The residents were woken up at 4am by the roar of five bulldozers and a battery of police officers who had been deployed to ensure the court order was enforced.
One resident, James Edan, said he was preparing to leave for work when the lights suddenly went off in the entire village.
“I thought it was a normal power outage but realised that something was amiss when the bulldozers moved past my house,” said Edan.
The heavy bulldozers shook the ground, waking up the residents, majority of whom were deep asleep before the demolition started.
The residents said they had not been alerted about the demolitions. It was only after they scampered out of their houses that the security team and the auctioneer contracted to conduct the eviction informed them that they were about to lose their houses.
“There has been a case in court between us and our employer. We were however not aware that the matter had been closed and a decision to evict us made,” said Edan.
The families have been working in Majani Mingi, Athinai and Lomolo sisal estates all owned by a Harris Horn, a Greek national who set up the over 3,500 acre plantation in the 1960s.
Initially, Mr Horn had put up nearly 100 houses for farm workers. But as the workers’ families grew, some constructed additional houses on the farm.
This prompted the farm owner to move to court seeking an eviction order for the additional houses. The court granted the orders on October 16 this year, and the eviction squad moved in yesterday.
The residents pleaded in vain with the police and the auctioneer to give them more time. Some attempted to resist but were overpowered as the bulldozers started flattening the houses.
“We don’t dispute that the land is not ours. However there is a humane way of handling this matter. They should have given us a three days notice for us to move,” said Margaret Apurwa.

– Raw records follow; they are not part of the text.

We ran r2SCAN on MgAu5 (space group P-62m) and found that its B$_{0}$ is 134 GPa.
When La$_{3}$SbO$_{7}$ (space group Cmcm, orthorhombic) is calculated with r2SCAN+rVV10, the B$_{0}$ is 131 GPa.
We ran r2SCAN+rVV10 on Ni$_{2}$Te (space group P-3m1, trigonal) and found that its B$_{0}$ is 60 GPa.
When PrPdSb (space group P63/mmc) is calculated with r2SCAN, the B$_{0}$ is 88 GPa.
When Ti$_{4}$VSi$_{3}$ (space group P-31m, trigonal) is calculated with r2SCAN, the B$_{0}$ is 157 GPa.
When hexagonal CsCdBr$_{3}$ is calculated with r2SCAN+rVV10, the B$_{0}$ is 18 GPa.
When Li2Mg3Si2 (space group R3m) is calculated with r2SCAN+rVV10, the B$_{0}$ is 52 GPa.
We ran r2SCAN on Mn$_{2}$Pd$_{3}$ (space group C2/m, monoclinic) and found that its B$_{0}$ is 139 GPa.
When Ba2ZnMoO6 (space group R-3m) is calculated with r2SCAN+U, the B$_{0}$ is 123 GPa.
We ran r2SCAN on Sr$_{6}$Pt (space group Pnma, orthorhombic) and found that its B$_{0}$ is 14 GPa.
When Mn4FeCo3 (space group Immm) is calculated with r2SCAN, the B$_{0}$ is 150 GPa.
When Na$_{2}$Te$_{4}$O$_{9}$ (space group P-1, triclinic) is calculated with r2SCAN, the B$_{0}$ is 31 GPa.
When DyCoSi$_{2}$ (space group Cmcm, orthorhombic) is calculated with r2SCAN, the B$_{0}$ is 135 GPa.
When Ag$_{6}$SiO$_{4}$(SO$_{4}$) (space group I4$_{1}$/amd, tetragonal) is calculated with r2SCAN, the B$_{0}$ is 86 GPa.
When La$_{2}$Pt$_{6}$Si (space group P-3m1, trigonal) is calculated with r2SCAN, the B$_{0}$ is 158 GPa.
When V$_{3}$Co (space group Fm-3m, cubic) is calculated with r2SCAN, the B$_{0}$ is 181 GPa.
We ran r2SCAN on Sc$_{3}$Ag$_{4}$Al$_{4}$ (space group Immm, orthorhombic) and found that its B$_{0}$ is 91 GPa.
When InSnBr3 (space group R3c) is calculated with r2SCAN+rVV10, the B$_{0}$ is 11 GPa.
When ZrCuSn2 (space group P4/nmm) is calculated with r2SCAN, the B$_{0}$ is 101 GPa.
When Y7IrPd40Sn8 (space group I4/mmm) is calculated with r2SCAN, the B$_{0}$ is 139 GPa.
When MnGeN$_{2}$ (space group Pna2$_{1}$, orthorhombic) is calculated with r2SCAN, the B$_{0}$ is 167 GPa.
When Hf$_{5}$Ge$_{4}$ (space group Pnma, orthorhombic) is calculated with r2SCAN, the B$_{0}$ is 138 GPa.
We ran PBEsol on Ba$_{2}$Nb$_{5}$O$_{9}$ (space group P4/mmm, tetragonal) and found that its B$_{0}$ is 197 GPa.
When Sr$_{2}$Rh$_{2}$Ga (space group C2/c, monoclinic) is calculated with r2SCAN, the B$_{0}$ is 68 GPa.
We ran r2SCAN on Mn4Al3B2 (space group Cmmm) and found that its B$_{0}$ is 106 GPa.
We ran r2SCAN on ScNbCN (space group R3m, rhombohedral) and found that its B$_{0}$ is 252 GPa.
When Mg8Hg3OsS12 (space group P1) is calculated with r2SCAN, the B$_{0}$ is 58 GPa.
We ran PBEsol on Hf$_{15}$PtC$_{8}$N$_{8}$ (space group P1, triclinic) and found that its B$_{0}$ is 248 GPa.
We ran r2SCAN on HfTa3C4 (space group P2/c) and found that its B$_{0}$ is 316 GPa.
We ran PBEsol on Ta11Ir4 (space group P42/mnm) and found that its B$_{0}$ is 263 GPa.
We ran r2SCAN+rVV10 on NiSn$_{15}$Te$_{16}$ (space group R3m, rhombohedral) and found that its B$_{0}$ is 34 GPa.
We ran r2SCAN on LiSCN (space group Pnma, orthorhombic) and found that its B$_{0}$ is 23 GPa.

DFT results

crystal  space group  system  functional  remark  result  experimental value
magnesium sulfide  F$\bar{4}$3m  -  G₀W₀@r²SCAN  -  calculated G0W0+SOC direct band gap 5.55 eV; calculated difference between the direct and fundamental band gaps (G0W0+SOC) 0.00 eV  -
Al$_2$GaN$_3$  Cm  -  HSE06+D3  -  calculated E$_g$ (direct) 4.91 eV; calculated band-gap energy (incl. SOC) 4.90 eV; crystal density 4.38 g/cm³; ΔE vs. competing phases 7 meV/atom  Al2GaN3 (alloy, P63mc): band gap = 4.87 eV (film, optical transmittance and reflectance)
ordered MoTe$_{1.5}$Se$_{0.5}$  P2$_1$/m  -  the Wannier-Mott model (on r²SCAN's masses and permittivity)  by the Wannier-Mott model  calculated excitonic binding energy entering the optical bandgap 0.02 eV  -
NiIrGa  C2/m  -  DFT-r2SCAN  -  V/N 12.9 A^3/atom  -
Zn$_4$NiCe  P$\bar{6}$m2  -  DFT-r2SCAN  -  ΔE$_f$ -0.34 eV atom⁻¹  -
Sb$_2$OF$_8$  P2/c  (001)-oriented surface  r²SCAN+rVV10  -  surface energy per unit area 0.11 J m-2  -
AlMnCo$_2$  P4/mmm  -  DFT-r2SCAN  -  V/N 11.7 A^3/atom  -
PtSrSi$_2$  Cmcm  (111)-oriented surface  r²SCAN+rVV10  -  surface energy per unit area 1.18 J m-2  -
MgCd2S3  Cmc21  -  r²SCANh  -  calculated E$_g$ (direct) 3.01 eV; calculated band-gap energy (incl. SOC) 2.99 eV; crystal density 3.93 g/cm³; ΔE vs. competing phases 8 meV/atom  -
Nb$_3$TiO$_6$  R$\bar{3}$  -  DFT-r2SCAN  -  ΔE$_f$ -2.80 eV atom⁻¹  -
W$_8$ScBa$_7$O$_{32}$  P1  -  B3LYP  -  crystal density 6.00 g/cm³; ΔE vs. competing phases 67 meV/atom  -
Ga$_4$Mn$_3$  C2/m  -  DFT-r2SCAN  the magnetic order is undecided  largest atomic magnetic moment 3.47 μ_B; volume magnetization μ$_{0M}$ 0.00 T; absolute DOS spin polarization at E$_F$ 0.00 %  -
PdBi$_{24}$Te$_{23}$Se$_{24}$  P1  -  r²SCAN+rVV10  -  crystal density 7.12 g/cm³; ΔE vs. competing phases 72 meV/atom; cohesive energy per atom 2.88 eV atom⁻¹  -
Ti$_6$N$_5$  C2/m  -  DFT-r2SCAN  -  ΔE$_f$ -1.85 eV atom⁻¹  -
monoclinic potassium hexabromostannate  -  -  r²SCAN+rVV10  -  ΔE$_f$ -1.36 eV atom⁻¹  formation enthalpy = -1214 kJ/mol (at 298 K, by solution calorimetry)
Ga32O47Se  C2  -  B3LYP  -  total magnetic moment per atom 0.00 μB per atom  -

The families, some who have spent their entire lives in the sisal farm, watched helplessly as their houses came down. Five churches were also brought down.
“We leave the estate with nothing and have nowhere to go,” said Apurwa.
Affected families said vital documents such school and birth certificates, as well as marriage certificates, were lost during the demolitions.
The auctioneer confirmed that the villagers had not been served with an eviction notice, but argued that they were aware of the ongoing court proceedings and the ruling.
“The court order was issued on October 16 this year in the presence of their lawyer and the farm owner. It was the responsibility of their lawyer to inform and advise them accordingly,” said John Ngunji, the chairman of Tango Auctioneers.
Rongai OCPD Japhet Kioko supervised the eviction.
“Our main responsibility was to ensure that the eviction order was enforced peacefully,” he said.